Keywords: Soil column; Biochar; Heavy metals; Fractions; Vertical migration

Contact information: a: School of the Environment and Safety Engineering, Jiangsu University, Zhenjiang, 212013, China; b: School of Environmental Science and Engineering, Yancheng Institute of Technology, No. 211 Jianjun East Road, Yancheng 224051, China; *Corresponding author:


Soil heavy metals pollution is a serious global environmental problem, which leads to human health risk through food chain transfer (Mitchell et al. 2017; Manzano et al. 2019; Saeedi et al. 2019). In field-contaminated soil in China specifically, the soil heavy metals pollution is linked to the rapid industrialization, urbanization, and subsequently widespread solid, liquid, and gaseous emissions from the factory and fertilizer use since 1970s (Cui et al. 2016; Fan et al. 2018a; Liu et al. 2018).
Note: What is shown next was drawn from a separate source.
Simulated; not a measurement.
{"material": "amorphous Si₀.₈Hf₀.₂O₁.₂₂N₀.₅₂ on GaN", "family": "amorphous insulators on GaN and silicon carbide", "design": {"channel": "GaN", "host": "Si", "guest": "Hf", "share": 0.2, "nitrogen": 0.3}, "what": "one cell of amorphous Si₀.₈Hf₀.₂O₁.₂₂N₀.₅₂", "formula": "Hf8N22O51Si34", "method": "Quenched from the melt with the learned potential PET-MAD, which also gave the vibrations, and relaxed with its cell in r²SCAN (our DFT code). The gap with vibrations is from one snapshot, so its difference from the gap at rest is noisy. A gap is at Γ. It passes over one filled level for every 20 anions, and up to as many empty ones that are spread over fewer than ten atoms. The optical permittivity is from r²SCAN in VASP.", "check_against_measurements": {"summary": "Barriers for holes were compared with 18 photoemission values from three groups, mostly of simple oxides on GaN. A change of insulator within one group's values was 0.63 eV off, against 1.03 eV for predicting no change, but among the metal oxides alone it was hardly better than predicting no change. Barriers for electrons failed the same check (1.6 eV off, no better than no change), and oxynitrides, the interface's own dipole and the other properties are unchecked.", "properties": {"barrier for holes": {"bar": "missed, with an error in a change of 0.63 eV, where 0.5 was allowed and predicting no change gives 1.03", "least_change_taken_as_resolved": "0.65 eV"}}, "failed": {"barrier for electrons": "an error in a change of 1.63 eV, against a bar of 0.50 and 1.60 for predicting no change"}}, "known_limit": "Against 12 measured cases on GaN and SiC, ten of this method's conduction edges were within about 0.8 eV, as often high as low. MgO's was about 3 eV too low, and that of an oxide of Al and Ti 1.5 eV too high. So a change in the barrier for electrons between insulators was no better than predicting none.", "caveats": ["By our own rule, a cell is partly crystallised if its cations' strongest Bragg peak is over half a perfect crystal's. Glassy ones have 0.15 to 0.4 of it, and some lie between.", "The hybrid's gaps of these glasses can miss those of real films by about 2 eV either way. Silica's is 9.9 eV against a measured 8.9 (Afanas'ev and Stesmans, 2000), and MgO's barriers on GaN are 2.3 eV for holes and 0.1 for electrons, against a measured 1.2 and 2.8 (Supardan and colleagues, 2019)."], "quench_ps": 13.8, "partly_crystallised": false, "density_g_cm3": 3.656, "optical_permittivity_zz": 3.001, "gap_ev": {"r2scan": 4.022, "hse06": 4.664, "dielectric_dependent_pbe0": 6.156, "dielectric_dependent_pbe0_with_vibrations": 6.248}, "cations": {"Hf": {"anions_around": 5.375, "median_bond_angstrom": 2.074}, "Si": {"anions_around": 3.971, "median_bond_angstrom": 1.651}}, "largest_force_left_ev_angstrom": 0.024, "structure_from_learned_potential": {"lattice_angstrom": [[11.685, 0.0, 0.0], [0.0, 11.685, 0.0], [0.0, 0.0, 11.685]], "sites_fractional": [["N", 0.0646, 0.9788, 0.7784], ["Hf", 0.3258, 0.1208, 0.6744], ["N", 0.9778, 0.0281, 0.3999], ["N", 0.7206, 0.7364, 0.9034], ["Si", 0.0851, 0.9587, 0.9211], ["O", 0.2061, 0.8886, 0.9438], ["Si", 0.2502, 0.9147, 0.2552], ["Si", 0.8808, 0.8033, 0.5832], ["Si", 0.3694, 0.5137, 0.5969], ["O", 0.2704, 0.428, 0.5413], ["O", 0.3869, 0.8342, 0.6392], ["Si", 0.567, 0.269, 0.9677], ["O", 0.1539, 0.2123, 0.4854], ["Si", 0.8511, 0.0378, 0.4883], ["O", 0.1402, 0.2253, 0.1523], ["O", 0.1768, 0.7791, 0.7088], ["Si", 0.5025, 0.6869, 0.4391], ["Si", 0.4803, 0.2656, 0.3664], ["N", 0.589, 0.311, 0.4499], ["Si", 0.9002, 0.545, 0.0986], ["N", 0.9573, 0.289, 0.3961], ["N", 0.2766, 0.2773, 0.7437], ["O", 0.3824, 0.9624, 0.3013], ["O", 0.8041, 0.044, 0.8279], ["O", 0.8922, 0.6566, 0.1815], ["Si", 0.017, 0.1684, 0.4552], ["O", 0.6127, 0.7565, 0.4967], ["N", 0.8041, 0.4129, 0.5436], ["Si", 0.8942, 0.7613, 0.2681], ["N", 0.933, 0.1301, 0.5778], ["O", 0.0348, 0.381, 0.6089], ["Si", 0.0476, 0.892, 0.4206], ["N", 0.11, 0.413, 0.9307], ["O", 0.7195, 0.5946, 0.6941], ["O", 0.4859, 0.1546, 0.9985], ["O", 0.3828, 0.5397, 0.2861], ["O", 0.5576, 0.0031, 0.1535], ["Si", 0.6888, 0.4178, 0.1544], ["Si", 0.5209, 0.026, 0.0224], ["N", 0.0787, 0.561, 0.7677], ["O", 0.5851, 0.502, 0.1932], ["Si", 0.6928, 0.8406, 0.4183], ["Si", 0.755, 0.6982, 0.777], ["N", 0.2963, 0.6143, 0.674], ["Hf", 0.1217, 0.3788, 0.0954], ["Hf", 0.3391, 0.91, 0.4903], ["Si", 0.917, 0.4029, 0.3004], ["O", 0.6552, 0.2162, 0.8656], ["O", 0.7644, 0.7825, 0.3148], ["O", 0.6186, 0.9958, 0.9185], ["N", 0.9939, 0.7557, 0.3748], ["Hf", 0.788, 0.8913, 0.9285], ["O", 0.3672, 0.2492, 0.4525], ["O", 0.9608, 0.5844, 0.9792], ["Si", 0.9147, 0.9576, 0.1076], ["Hf", 0.1172, 0.3633, 0.7619], ["O", 0.8377, 0.7976, 0.7195], ["O", 0.1032, 0.6337, 0.5409], ["O", 0.7323, 0.1069, 0.4679], ["O", 0.4345, 0.0493, 0.5445], ["Hf", 0.9463, 0.1063, 0.7454], ["Si", 0.9896, 0.6333, 0.4578], ["O", 0.1784, 0.6315, 0.9799], ["Si", 0.3368, 0.9146, 0.8914], ["Si", 0.3305, 0.7468, 0.7253], ["N", 0.6362, 0.3118, 0.0793], ["N", 0.9627, 0.907, 0.977], ["N", 0.9688, 0.5012, 0.4043], ["O", 0.4444, 0.4395, 0.6859], ["O", 0.6685, 0.5417, 0.4631], ["O", 0.0085, 0.2422, 0.8018], ["Si", 0.9457, 0.3923, 0.5067], ["O", 0.7741, 0.4978, 0.0759], ["Si", 0.3285, 0.42, 0.2477], ["Si", 0.1153, 0.9047, 0.667], ["N", 0.1887, 0.9034, 0.3867], ["O", 0.97, 0.0797, 0.1414], ["O", 0.2153, 0.9846, 0.6078], ["O", 0.5206, 0.1323, 0.3425], ["O", 0.6008, 0.9317, 0.3647], ["Si", 0.5167, 0.0055, 0.2841], ["N", 0.8701, 0.6613, 0.5432], ["Si", 0.6699, 0.0901, 0.8194], ["Hf", 0.3055, 0.7231, 0.0314], ["O", 0.7778, 0.9484, 0.0861], ["Si", 0.0814, 0.5552, 0.9125], ["N", 0.9751, 0.4394, 0.1712], ["Si", 0.701, 0.4044, 0.4271], ["O", 0.19, 0.0136, 0.181], ["O", 0.2644, 0.8053, 0.1739], ["N", 0.7662, 0.3981, 0.291], ["O", 0.4572, 0.5758, 0.5109], ["Si", 0.49, 0.5957, 0.2134], ["O", 0.3912, 0.7669, 0.4293], ["O", 0.9484, 0.8729, 0.2086], ["Si", 0.7667, 0.557, 0.5634], ["O", 0.543, 0.6827, 0.3061], ["O", 0.6421, 0.069, 0.688], ["O", 0.1169, 0.0825, 0.978], ["N", 0.3668, 0.7756, 0.8604], ["Si", 0.4177, 0.3242, 0.7581], ["O", 0.4292, 0.3235, 0.2537], ["N", 0.7973, 0.8991, 0.5086], ["Hf", 0.5855, 0.1454, 0.5458], ["O", 0.2755, 0.4378, 0.1242], ["O", 0.3448, 0.0208, 0.8062], ["Si", 0.1055, 0.1006, 0.1158], ["O", 0.475, 0.3393, 0.8834], ["O", 0.2241, 0.376, 0.3318], ["N", 0.0162, 0.8647, 0.5701], ["Si", 0.2453, 0.3181, 0.4564], ["O", 0.4394, 0.6494, 0.0968], ["O", 0.4769, 0.2166, 0.6829], ["Si", 0.1497, 0.6337, 0.6703], ["O", 0.4135, 0.939, 0.0053]]}, "structure_after_r2scan": {"lattice_angstrom": [[11.497, -0.29, 0.043], [-0.29, 11.747, -0.012], [0.043, -0.012, 11.801]], "sites_fractional": [["N", 0.0651, 0.9794, 0.7745], ["Hf", 0.3271, 0.1226, 0.6738], ["N", 0.9759, 0.0296, 0.4003], ["N", 0.7025, 0.7358, 0.8969], ["Si", 0.0812, 0.956, 0.9161], ["O", 0.1987, 0.8837, 0.9343], ["Si", 0.249, 0.9141, 0.2536], ["Si", 0.8762, 0.8026, 0.5811], ["Si", 0.3687, 0.5167, 0.6005], ["O", 0.2696, 0.4253, 0.5462], ["O", 0.3933, 0.8414, 0.6351], ["Si", 0.5617, 0.2718, 0.9719], ["O", 0.1502, 0.2133, 0.4892], ["Si", 0.8476, 0.0343, 0.4879], ["O", 0.139, 0.2221, 0.1475], ["O", 0.1777, 0.7821, 0.707], ["Si", 0.4919, 0.689, 0.4359], ["Si", 0.4809, 0.2607, 0.3681], ["N", 0.5908, 0.308, 0.4522], ["Si", 0.9103, 0.5401, 0.1044], ["N", 0.9553, 0.291, 0.4007], ["N", 0.2759, 0.2751, 0.7436], ["O", 0.3857, 0.9569, 0.2999], ["O", 0.8024, 0.0464, 0.8366], ["O", 0.8907, 0.6444, 0.1917], ["Si", 0.0128, 0.1703, 0.4562], ["O", 0.6048, 0.7587, 0.4941], ["N", 0.8014, 0.4138, 0.5446], ["Si", 0.895, 0.7556, 0.2687], ["N", 0.9299, 0.1264, 0.5786], ["O", 0.0328, 0.3832, 0.6121], ["Si", 0.0456, 0.8964, 0.4212], ["N", 0.1127, 0.4113, 0.9291], ["O", 0.7082, 0.5933, 0.69], ["O", 0.4754, 0.1545, 0.9967], ["O", 0.3884, 0.5379, 0.2804], ["O", 0.5566, 0.0087, 0.1497], ["Si", 0.6894, 0.4195, 0.1564], ["Si", 0.5125, 0.0296, 0.0231], ["N", 0.0805, 0.5612, 0.7722], ["O", 0.5987, 0.5169, 0.191], ["Si", 0.6898, 0.839, 0.4126], ["Si", 0.7406, 0.6985, 0.7724], ["N", 0.2979, 0.6197, 0.6721], ["Hf", 0.1247, 0.374, 0.0919], ["Hf", 0.3419, 0.9113, 0.4872], ["Si", 0.9209, 0.4038, 0.3036], ["O", 0.658, 0.2196, 0.8782], ["O", 0.7641, 0.7804, 0.3129], ["O", 0.6107, 0.9993, 0.9211], ["N", 0.9929, 0.7573, 0.3759], ["Hf", 0.7739, 0.8901, 0.9299], ["O", 0.3653, 0.2467, 0.4544], ["O", 0.9764, 0.5864, 0.9902], ["Si", 0.9121, 0.9454, 0.1046], ["Hf", 0.1188, 0.3641, 0.7614], ["O", 0.8282, 0.798, 0.7147], ["O", 0.102, 0.638, 0.5447], ["O", 0.7298, 0.1012, 0.4683], ["O", 0.4409, 0.0534, 0.5448], ["Hf", 0.9448, 0.1012, 0.7436], ["Si", 0.9901, 0.6362, 0.4594], ["O", 0.1977, 0.626, 0.9788], ["Si", 0.3326, 0.9171, 0.8868], ["Si", 0.3361, 0.753, 0.7221], ["N", 0.6223, 0.3149, 0.0878], ["N", 0.9535, 0.904, 0.9707], ["N", 0.973, 0.5027, 0.4074], ["O", 0.4435, 0.4472, 0.6908], ["O", 0.6694, 0.5399, 0.4596], ["O", 0.0104, 0.2373, 0.8001], ["Si", 0.9456, 0.3948, 0.5096], ["O", 0.7852, 0.4853, 0.0724], ["Si", 0.3337, 0.4147, 0.2476], ["Si", 0.1158, 0.9045, 0.6658], ["N", 0.1886, 0.9086, 0.3856], ["O", 0.9702, 0.0682, 0.1397], ["O", 0.22, 0.9841, 0.6046], ["O", 0.5205, 0.1321, 0.3376], ["O", 0.6049, 0.9313, 0.3557], ["Si", 0.521, 0.0066, 0.2811], ["N", 0.8689, 0.6608, 0.5442], ["Si", 0.6706, 0.0964, 0.8275], ["Hf", 0.3175, 0.7318, 0.0314], ["O", 0.7717, 0.9317, 0.0904], ["Si", 0.0911, 0.5535, 0.915], ["N", 0.9852, 0.438, 0.176], ["Si", 0.702, 0.4055, 0.4258], ["O", 0.1953, 0.0143, 0.1797], ["O", 0.2607, 0.8056, 0.1721], ["N", 0.7675, 0.3994, 0.2908], ["O", 0.4547, 0.5745, 0.507], ["Si", 0.4973, 0.6009, 0.2101], ["O", 0.3786, 0.7627, 0.4306], ["O", 0.9541, 0.8614, 0.1998], ["Si", 0.7626, 0.5549, 0.5641], ["O", 0.5394, 0.6912, 0.3058], ["O", 0.6469, 0.0819, 0.6956], ["O", 0.1207, 0.0768, 0.9774], ["N", 0.3716, 0.7837, 0.8558], ["Si", 0.4189, 0.3284, 0.7594], ["O", 0.4341, 0.3231, 0.2587], ["N", 0.7941, 0.8951, 0.5065], ["Hf", 0.591, 0.1518, 0.5522], ["O", 0.284, 0.4263, 0.1233], ["O", 0.3461, 0.0255, 0.8061], ["Si", 0.1083, 0.0944, 0.1139], ["O", 0.4772, 0.3412, 0.8836], ["O", 0.2281, 0.3736, 0.3351], ["N", 0.0147, 0.8669, 0.5687], ["Si", 0.2468, 0.3178, 0.4587], ["O", 0.4484, 0.6583, 0.0968], ["O", 0.4799, 0.2249, 0.6841], ["Si", 0.1491, 0.6362, 0.6722], ["O", 0.4024, 0.9382, 0.0073]]}, "run_times": ["r²SCAN and HSE06 on the channel's crystal in our DFT code (4 atoms): 11 s on 16 vCPUs (Intel Xeon).", "melt, quench and vibrations of the glass with PET-MAD, 6 runs (115 atoms): 1,674 to 1,772 s each on 4 vCPUs (AMD EPYC).", "r²SCAN relaxation of the glass in our DFT code, 6 runs (115 atoms): 163 to 928 s each on 16 vCPUs (AMD EPYC, Intel Xeon).", "levels of the glass in our DFT code, once with HSE06 and twice with dielectric-dependent PBE0, 6 runs (115 atoms): 235 to 730 s each on 16 vCPUs (AMD EPYC, Intel Xeon).", "melt and quench of the insulator on the channel with PET-MAD, 10 runs (299 atoms): 1,340 to 2,861 s each on 16 vCPUs (AMD EPYC).", "r²SCAN relaxation of the stack in our DFT code, 10 runs (389 atoms): 364 to 1,131 s each on 16 vCPUs (AMD EPYC, Intel Xeon)."]}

Excessive accumulation of heavy metals in agricultural soils and products not only impairs soil quality and crop growth, but it also poses a threat to human and animals, which is necessitated to amend with using soil remediation practices (Yong et al. 2011; Fellet et al. 2014; Waqas et al. 2014). The 13.9% of grain production has been affected, due to the heavy metal pollution from mining and smelting, electroplate industry, sewage irrigation, urban development, and fertilizer application in farmland soil (Zhang et al. 2015). At present, the heavy metals fractions changes and migration prevention have contributed great benefits in reducing the plant uptake (Cui et al. 2017). Many conventional remediation techniques, such as replacement, electro-kinetics, soil flushing, and phytoremediation, have been developed to reduce the bioavailability and mobility of heavy metal in agricultural soils (Tang et al. 2016; Cui et al. 2017). The concentrations of bioavailable copper (Cu) and zinc (Zn) have been decreased by 48.9% and 16.4% in mature compost by adding calcium-based bentonite (10%, w:w) (Zhao et al. 2018). The soil Pb is mainly in surface soil (0 to10 cm) and associated with both carbonate-bound and metal-organic complex-bound fractions with natural leaching (Shangguan et al. 2015). The risk of rainfall-induced shallow groundwater heavy metals pollution (As, Cd, Cu, and Pb) is a small ratio among the natural factors (Wang et al. 2011).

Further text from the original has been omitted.